Akers v Samba Financial Group [2017] UKSC 6

read time: 2 min
22.02.17

In 2014 we reported on the High Court and Court of Appeal decisions. The Supreme Court has now overturned a 2014 Court of Appeal decision in favour of the Liquidators. The Supreme Court ruled that section 127 only applied to assets legally owned by the company that it sells itself, and did not cover the transfer of legal rights held by a third party.

As a reminder, proceedings were brought by a Cayman Islands company, Saad Investments Co Ltd ("SICL"), in Liquidation, and its Liquidators against Samba Financial Group (“Samba”). Mr Al-Sanea, a Saudi Arabian citizen and resident closely involved with SICL, was the legal owner of shares, valued at around US$318m, in five Saudi Arabian banks, including Samba. 

SICL claimed that Mr Al-Sanea had agreed to hold the Saudi Arabian shares at all material times on trust for SICL. Prior to the liquidation of SICL, Mr Al-Sanea transferred those shares to Samba to discharge some personal liabilities owed to Samba.

The case considered whether, as a matter of common law, equitable proprietary rights can be created in assets situated in a country where the lex situs, in this case Saudi Arabia, does not recognise or permit the creation of these rights.

Samba argued that Mr Al-Sanea transferred his legal ownership of the shares to Samba, not SICL’s equitable interest in the shares. On the assumption that Samba was a bona fide purchaser for value without notice, the equitable interest effectively disappeared. Accordingly they argued that in those circumstances s.127 does not apply, as a “disposition” normally involves a disponor and a disponee, and so there has simply been no disposition.
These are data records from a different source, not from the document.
Machine-learning estimates, not calculations

Q: What does estimated HSE give for F on a lattice site next to an interstitial H atom in Si-I?
A: The association energy (F$_\text{Si}$[0] + H$_\text{i}$[1+] -> (F$_\text{Si}$–H$_\text{i}$)[1+], isolated defects minus complex) is 2.43 eV.

Q: What does estimated HSE give for Te-site Se next to a Cd vacancy in sphalerite-type CdTe?
A: The association energy (Se$_\text{Te}$[0] + V$_\text{Cd}$[2−] -> (Se$_\text{Te}$–V$_\text{Cd}$)[2−], isolated defects minus complex) is 0.12 eV.

Task: estimate the estimated HSE result for Al-site Cd next to Al-site Li in alpha-Al$_2$O$_3$ (R-3c).
Answer: association energy (Cd$_\text{Al}$[0] + Li$_\text{Al}$[0] -> (Cd$_\text{Al}$–Li$_\text{Al}$)[0], isolated defects minus complex) 0.78 eV

Q: What does ML-predicted HSE give for La on Si's site next to W on Hf's site in HfSiO4 (I41/amd)?
A: The association energy (La$_\text{Si}$[1−] + W$_\text{Hf}$[2−] -> (La$_\text{Si}$–W$_\text{Hf}$)[3−], isolated defects minus complex) is 0.05 eV.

Surrogate-model predictions

ML-predicted r²SCAN+rVV10 gives P$\bar{6}$m2 WC(10$\bar{1}$0) covered by P2$_1$/c Pd$_7$Se$_2$(10$\bar{1}$) an interfacial work of separation of 2.73 J/m2.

Machine-learning estimates, not calculations

At the ML-estimated HSE06 level, Zn on Ga's site next to interstitial O in wurtzite GaN (P63mc) shows a defect-pair binding energy for Zn_Ga(-1) + O_i(-2) → Zn_Ga–O_i(-3) of -0.94 eV.
At the surrogate HSE06 level, a complex of Ta substituting for Hf and W substituting for Hf in monoclinic HfO2 shows a pair binding energy at total charge -2 of 0.01 eV.
At the ML-HSE06 level, the Be_Si-H_i complex in HfSiO4 (I41/amd) shows a binding energy when E_F lies at the valence band's top of 0.47 eV.
According to ML-predicted HSE06, the H interstitial directly beside S substituting for O in C-type Y2O3 has a charge-neutral pair binding energy of 0.51 eV.
According to ML-predicted HSE06, Cl on the C site next to an extra, interstitial Cu atom in 4H-SiC (P63mc) has a pair binding energy (Cl_C(0) + Cu_i(-1) → Cl_C–Cu_i(-1)) of 1.24 eV.
According to ML-HSE06, the K_Sn-Cl_i complex in rutile SnO2 has a binding energy when E_F lies at mid-gap of 2.13 eV.
According to ML-HSE06, a nearest-neighbor pair of Sc substituting for Ga and O substituting for As in zinc-blende GaAs (F-43m) (remark: shallow levels aren't counted) has a +1/-1 transition level relative to the CBM (downward) of 0.46 eV.
According to ML-HSE06, a nearest-neighbor pair of a Mn_i interstitial and zirconium substituting for lanthanum in hexagonal La2O3 (remark: shallow levels aren't counted) has a ε(+1/0) − E_V of 4.11 eV.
Machine-learning estimates, not calculations

formula & functional & remark & interfacial work of separation [J m-2] \\
\hline
tetragonal TaNi$_{2}$(112) grown on monoclinic TaTe$_{2}$(20-1) & estimated r²SCAN+rVV10 & - & 1.7 \\
cubic Si(110) grown on cubic Cu$_{3}$TaS$_{4}$(110) & estimated r²SCAN+rVV10 & - & 1.1 \\
Pnnm In4Se3(010) on Fm-3m MgO(100) & estimated r²SCAN+rVV10 & - & 0.3 \\
orthorhombic MgTe$_{2}$O$_{5}$(001) grown on cubic InP(110) & estimated r²SCAN+rVV10 & - & 0.4 \\
monoclinic Ta$_{2}$Se$_{3}$(10-1) grown on hexagonal SrAg$_{5}$(11-21) & estimated r²SCAN+rVV10 & - & 1 \\
hexagonal Ti$_{3}$Se$_{4}$(10-10) grown on orthorhombic TlF(100) & estimated r²SCAN+rVV10 & this method failed a lab check: work of separation & 0.8 \\
tetragonal BaTiO$_{3}$(100) grown on tetragonal Cu$_{2}$ZnSnSe$_{4}$(100) & estimated r²SCAN+rVV10 & - & 0.5 \\
tetragonal Y$_{2}$BiO$_{2}$(103) grown on cubic ScPd$_{3}$(110) & estimated r²SCAN+rVV10 & - & 2 \\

Surrogate-model predictions

compound & symmetry & case & method & remark & result \\
\hline
monoclinic HfO2 & - & nearest-neighbor pair of a vacant O site and a Cd atom occupying a Hf site & estimated HSE06 & shallow levels aren't counted & transition level above valence band (+2/0) 0.7 eV \\
HfZrO4 & Pc & complex of substitutional potassium on the zirconium sublattice and a lithium atom occupying a hafnium site, an ordered alloy & estimated HSE06 & shallow levels aren't counted & E(-1/-2) − E_VBM 1.4 eV \\
wurtzite GaN & - & Nb occupying one Ga site and a vacancy left by a missing N atom on neighbouring sites & ML-estimated HSE06 & shallow levels aren't counted & +1/0 thermodynamic level (from VBM) 2.31 eV \\
4H-SiC & - & Cl_C-S_Si complex & ML-estimated HSE06 & shallow levels aren't counted & transition level above valence band (+1/0) 2.57 eV \\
Machine-learning estimates, not calculations

| formula | space group | system | theory | result |
|---|---|---|---|---|
| wurtzite GaN | P63mc | Sr on Ga's site next to a vacancy of N | estimated hybrid DFT (HSE06) | binding energy (positive if they attract) (Sr_Ga(0) + v_N(+2) → Sr_Ga–v_N(+2)) 2.73 eV |
| α-germanium | - | oxygen at an interstitial site paired with lithium at an interstitial site | ML-hybrid DFT (HSE06) | binding energy (positive if they attract) (Fermi level at the conduction band's bottom) 0.38 eV |
| zirconium silicate (ZrSiO4) | I41/amd | beryllium at an interstitial site paired with a substitutional tin impurity at the zirconium site | ML-predicted hybrid DFT (HSE06) | binding energy (positive if they attract) (Sn_Zr(0) + Be_i(0) → Sn_Zr–Be_i(0)) 2.3 eV |
| zinc-blende GaP | F-43m | F on P's site next to a vacancy of P | ML-predicted hybrid DFT (HSE06) | binding energy (positive if they attract) (F_P(+1) + v_P(-1) → F_P–v_P(0)) 1.31 eV |
| β-Si3N4 | P63/m | C on N's site next to Ta on Si's site | ML-hybrid DFT (HSE06) | binding energy (positive if they attract) (C_N(-1) + Ta_Si(-1) → C_N–Ta_Si(-2)) -0.55 eV |
| cubic diamond (carbon) | - | copper at an interstitial site paired with substitutional oxygen | ML-estimated hybrid DFT (HSE06) | binding energy (positive if they attract) (between neutral defects) 3.38 eV |
| α-quartz SiO2 | P3221 | B on Si's site next to O on Si's site | ML-predicted hybrid DFT (HSE06) | binding energy (positive if they attract) (Fermi level at the valence band's top) 1.07 eV |
| alpha-alumina | R-3c | interstitial oxygen paired with a substitutional carbon impurity at the oxygen site | surrogate hybrid DFT (HSE06) | binding energy (positive if they attract) (C_O(+2) + O_i(0) → C_O–O_i(+2)) 3.93 eV |
| 4H-silicon carbide | - | iron at an interstitial site paired with a substitutional antimony impurity at the carbon site | ML-hybrid DFT (HSE06) | binding energy (positive if they attract) (between neutral defects) 0.25 eV |
| rock-salt magnesium oxide | - | manganese at an interstitial site paired with a substitutional titanium impurity at the magnesium site | ML-hybrid DFT (HSE06) | binding energy (positive if they attract) (between neutral defects) 0.73 eV |
| cubic calcium fluoride | - | vacant fluorine site paired with a substitutional carbon impurity at the fluorine site | estimated hybrid DFT (HSE06) | binding energy (positive if they attract) (C_F(0) + v_F(+1) → C_F–v_F(+1)) 0.8 eV |
| wurtzite aluminum nitride | P63mc | substitutional niobium impurity at the aluminum site paired with a substitutional chlorine impurity at the nitrogen site | ML-estimated hybrid DFT (HSE06) | binding energy (positive if they attract) (Cl_N(0) + Nb_Al(0) → Cl_N–Nb_Al(0)) 2.03 eV |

The Supreme Court allowed Samba’s appeal, holding that at common law, the nature of the interest intended to be created by a trust depends on the law governing the trust. The lex situs, Saudi Arabia, may treat a disposition of shares to a third party as overriding any interest of the beneficiary in the shares. The transfer to Samba did not dispose of any rights belonging to SICL within the meaning of s.127. The Court judged that the section only applied to assets legally owned by the company that it sells itself, and did not cover the transfer of legal rights held by a third party.

The Supreme Court noted that SICL did not lose all its rights, in particular, its personal rights for breach of trust against the trustee, in this case Mr Al-Sanea. Thus, following the transfer of the shares in this case, SICL retained its personal rights against Mr Al-Sanea, but SICL lost any proprietary rights or interest it had in the shares.

In the judgment the Supreme Court gave the parties 21 days to make submissions over its final order but suggested that the order will be either to strike out the claim, or stay the proceedings in the UK until the matter is heard in Saudi Arabia.